I think the key thing here is to provide a helper function that has arguments that you can document. Then you get an error if the arguments are mispelled, and there's an obvious place to look for more details.
In my experience, you need good documentation regardless of which approach you use. I specifically noticed the issue with a giant list of arguments when I was doing meta-analysis using a function meta::metagen(). Although this is somewhat an extreme case: https://www.rdocumentation.org/packages/meta/versions/6.2-1/topics/metagen
even when everything is documented, I don't even know where to begin. Definitely would benefit from some type of hierarchical structure to be digestible.
Another function with a VERY large number of arguments is ggplot2::theme(): https://ggplot2.tidyverse.org/reference/theme.html. I think the hierarchical organisation of the argument names helps here, although we might still be better off with multiple functions.
Came here to say the same thing as Lisa... I often get frustrated by lack of documentation on what an options-type argument is and how to use it. In the help page for glm, for example, it is not clear that you should specify control = glm_control(...) and there is no useful description of what kinds of behavior you can elicit by using the control option. I like the idea of hiding some of the details that people rarely need, but I find in practice often this means just making things effectively inaccessible to anyone who isn't a creator of the package or someone who has spent a LOT of time using it and digging through all of its documentation. Including some advice in this chapter on how to document options objects effectively would be really helpful.
I think this just requires a couple of small adjustments to glm — it would be better if the default value for `control` was `glm.control()`, and the documentation could more clearly recommend that you also create the options with `glm.control()`.

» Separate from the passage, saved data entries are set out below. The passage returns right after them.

Estimated by a model fitted to DFT

formula; functional; remark; ideal work of separation [J/m2]
orthorhombic Ru2Si(010)/tetragonal CdSnAs2(110) interface; ML-predicted r²SCAN+rVV10; this method failed a lab check: work of separation; 2.4
bcc Na(100)/cubic SrMg(111) interface; ML-predicted r²SCAN+rVV10; -; 0.71
Pd(001) deposited on Mo-terminated Mo3Si(001) (A15 structure); ML-predicted r²SCAN+rVV10; this method has passed no lab check, and failed one on pairs that react; 4.42
bcc Nb(110)/tetragonal Mo5Ge3(110) interface; ML-predicted r²SCAN+rVV10; -; 4.23
Fd-3m LaRu2(100) on P63/mmc NiSb(10-10); ML-predicted r²SCAN+rVV10; -; 2.61
hexagonal Si3N4(10-10)/PuBr3-type DyCl3(010) interface; ML-predicted r²SCAN+rVV10; -; 0.68
tetragonal PdHg(101)/tetragonal YSi2(103) interface; ML-predicted r²SCAN+rVV10; -; 2.09
hexagonal Pd2Ge(11-21)/tetragonal Ta5Ge3(110) interface; ML-predicted r²SCAN+rVV10; -; 3.65
I4/m Hf5Te4(100) on Pm-3n Nb3Sn(110); ML-predicted r²SCAN+rVV10; -; 2.76
cubic Yb(110)/C15 NdPt2(110) interface; ML-predicted r²SCAN+rVV10; -; 2.82
Fm-3m Yb(111) on Fm-3m SrPo(100); ML-predicted r²SCAN+rVV10; this method failed a lab check: work of separation; 0.79
rhombohedral Sb(0001)/orthorhombic Cu3Sn(001) interface; ML-predicted r²SCAN+rVV10; -; 0.64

The following values are all machine-learning estimates of the named functional's results, rather than calculations or measurements. Some random noise has been added.

The estimated HSE06 number for the binding energy (neutral pair relative to its separate neutral parts, positive if bound) of a pair of adjacent defects in SiGe, ordered as zinc blende (the real alloy is random) comprising the H-on-Ge substitution and one Y atom in place of a host Si atom is 3.2 eV.
In this work, the relaxed interfacial work of separation for an interface holding 8.0 C atoms per square nanometre between Ir(001) and pseudobrookite-type Ta3N5(011) (remark: this method failed its lab check) at the estimated r2SCAN+rVV10 level is 2.0 J/m2.
The estimated HSE06 pair binding strength (energy by which the neutral pair lies below its separate neutral constituents) for monolayer MoSe2 with Ta substituting for Mo sitting right next to one Ni atom in place of a host Mo atom is 0.7 eV.
Entry for the Pt_i defect at the boundary between Si(110) and a film of Sn (remark: an idealized interface): estimated r2SCAN dopant segregation energy (positive if the dopant prefers the semiconductor interior to every interface site) = -1.82 eV.
For ZrIr3 on Si(111) with Sb at a site normally held by Si at the interface (remark: an idealized interface), estimated r2SCAN gives the segregation energy (best interface site versus semiconductor bulk, negative values favour pile-up) as -0.65 eV.
Within the estimated HSE06 approximation, the interstitial trapping energy (energy before capture minus energy after, neutral charge states throughout) for an interstitial Ag atom attached to the Sb3V complex in silicon takes the value 2.92 eV.
For the relaxed work of separation (impurity left on the energetically preferred surface) for W(110) on Nb2C(0001) (anti-CdI2 structure) with 7.1 F atoms per square nanometre trapped beneath the film (remark: this method has passed no lab check, and failed one on pairs that react), the estimated r2SCAN+rVV10 value is 1.72 J/m².
Estimated segregation energy (best interface site versus semiconductor bulk, negative values favour pile-up) for an extra Ni atom between lattice sites located at the Si(110)/VPt2 boundary (remark: an idealized interface) (estimated r2SCAN): about -1.8 eV.
According to estimated HSE06, the overall cluster binding energy (all species neutral, positive when more stable than the fully separated parts) for a cluster of two Se and one In substituted next to a vacancy in germanium equals about 5.6 eV.

Estimated by a model fitted to DFT

Compound	Space group	Case	Functional	Binding energy with pair and constituents neutral [eV]
HfZrO4	Pc	first-neighbour pair formed by the Fe-on-Hf substitution and one N atom in place of a host O atom, an ordered alloy	ML-predicted HSE06	1.65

Estimated by a model fitted to DFT

{"formula": "MgO", "sg": "Fm-3m", "case": "complex of Zr replacing a Mg atom and a H interstitial", "xc": "estimated HSE06", "energy released by the reaction Zr_Mg(+2) + H_i(-1) → Zr_Mg–H_i(+1) [eV]": 2.17}
{"formula": "InGaZnO4", "sg": "P2/m", "case": "Be at a site normally held by In immediately neighbouring P at a site normally held by Ga, an ordered alloy", "xc": "ML-estimated HSE06", "binding energy (Fermi level at the conduction band's bottom) [eV]": 0.64}
{"formula": "C-type Sc2O3", "case": "complex of a single Cd atom replacing Sc and interstitial K at nearest-neighbour separation", "xc": "ML-HSE06", "neutral-state association energy [eV]": 5.14}
{"formula": "wurtzite AlN", "sg": "P63mc", "case": "one Sc atom in place of a host Al atom and Ga substituting for N on neighbouring sites", "xc": "ML-predicted HSE06", "binding energy (Fermi level at mid-gap) [eV]": 0.28}
{"formula": "β-Ga2O3", "sg": "C2/m", "case": "nearest-neighbor pair of an extra, interstitial Ni atom and Ca substituting for Ga", "xc": "ML-HSE06", "defect-pair binding energy for Ca_Ga(-1) + Ni_i(0) → Ca_Ga–Ni_i(-1) [eV]": 0.31}
{"formula": "HfZrO4", "sg": "Pc", "case": "B on the Zr sublattice adjacent to one Ti atom in place of a host Hf atom, an ordered alloy", "xc": "surrogate HSE06", "pair binding energy (B_Zr(-1) + Ti_Hf(0) → B_Zr–Ti_Hf(-1)) [eV]": 0.37}
{"formula": "β-Si3N4", "case": "Li_Si-P_N complex", "xc": "surrogate HSE06", "association energy for Li_Si(-3) + P_N(0) → Li_Si–P_N(-3) [eV]": 0.49}
{"formula": "diamond cubic Si", "sg": "Fd-3m", "case": "Li atom occupying a Si site next to interstitial N", "xc": "ML-estimated HSE06", "complex binding energy for total charge 0 [eV]": 2.2}
{"formula": "wurtzite ZnO", "sg": "P63mc", "case": "first-neighbour pair formed by substitutional P on the O site and a single Mo atom replacing Zn", "xc": "ML-predicted HSE06", "binding energy associated with Mo_Zn(+2) + P_O(+1) → Mo_Zn–P_O(+3) [eV]": 0.6}
{"formula": "germanium", "case": "Fe_i-Fe_i pair", "xc": "estimated HSE06", "energy lowering upon pairing, Fe_i(0) + Fe_i(0) → Fe_i–Fe_i(0) [eV]": 0.32}
{"formula": "α-Al2O3", "case": "nearest-neighbour pair of the Zr_Al substitutional defect and one Cu atom in an interstitial position", "xc": "ML-HSE06", "energy gain upon Zr_Al(-1) + Cu_i(+1) → Zr_Al–Cu_i(0) [eV]": 1.8}
{"formula": "α-quartz SiO2", "case": "As_O-Ga_Si pair", "xc": "estimated HSE06", "complex binding energy, As_O(-1) + Ga_Si(-1) → As_O–Ga_Si(-2) [eV]": -0.81}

This is the approach used for model fitting in package {caret}. Function train() accepts a trainControl object for fine-tuning the training process. The trainControl hides complex details by encapsulating a large number of arguments:
A nice bonus of this pattern is that you can re-use the options object/function call. In a modelling context, you often fit a series of nested models or candidate models and compare them, and this patterns helps them agree on low-level details.
Functions that wrap things written in other languages often cry out for this, in my experience. For example, `xgboost::xgboost()` has a huge list of names to use in its `params = list()` argument (which I don't THINK were documented until a year or two ago), and `yaml::yaml.load()` has you look in the Details for its `handlers` arg, where you'll find "where the names are the YAML types (i.e., 'int', 'float', 'seq', etc)." Even if the options arg is passing on to some outside thing that might change its offering, it'd be nice to have SOME guidance on the possible values!
In {tidymodel} we use this hierachi structure to our control functions. So you can pass `control_bayes()` to a function that expects `control_grid()` since the arguments in `control_bayes()` is a proper superset of the arguments in `control_grid()`.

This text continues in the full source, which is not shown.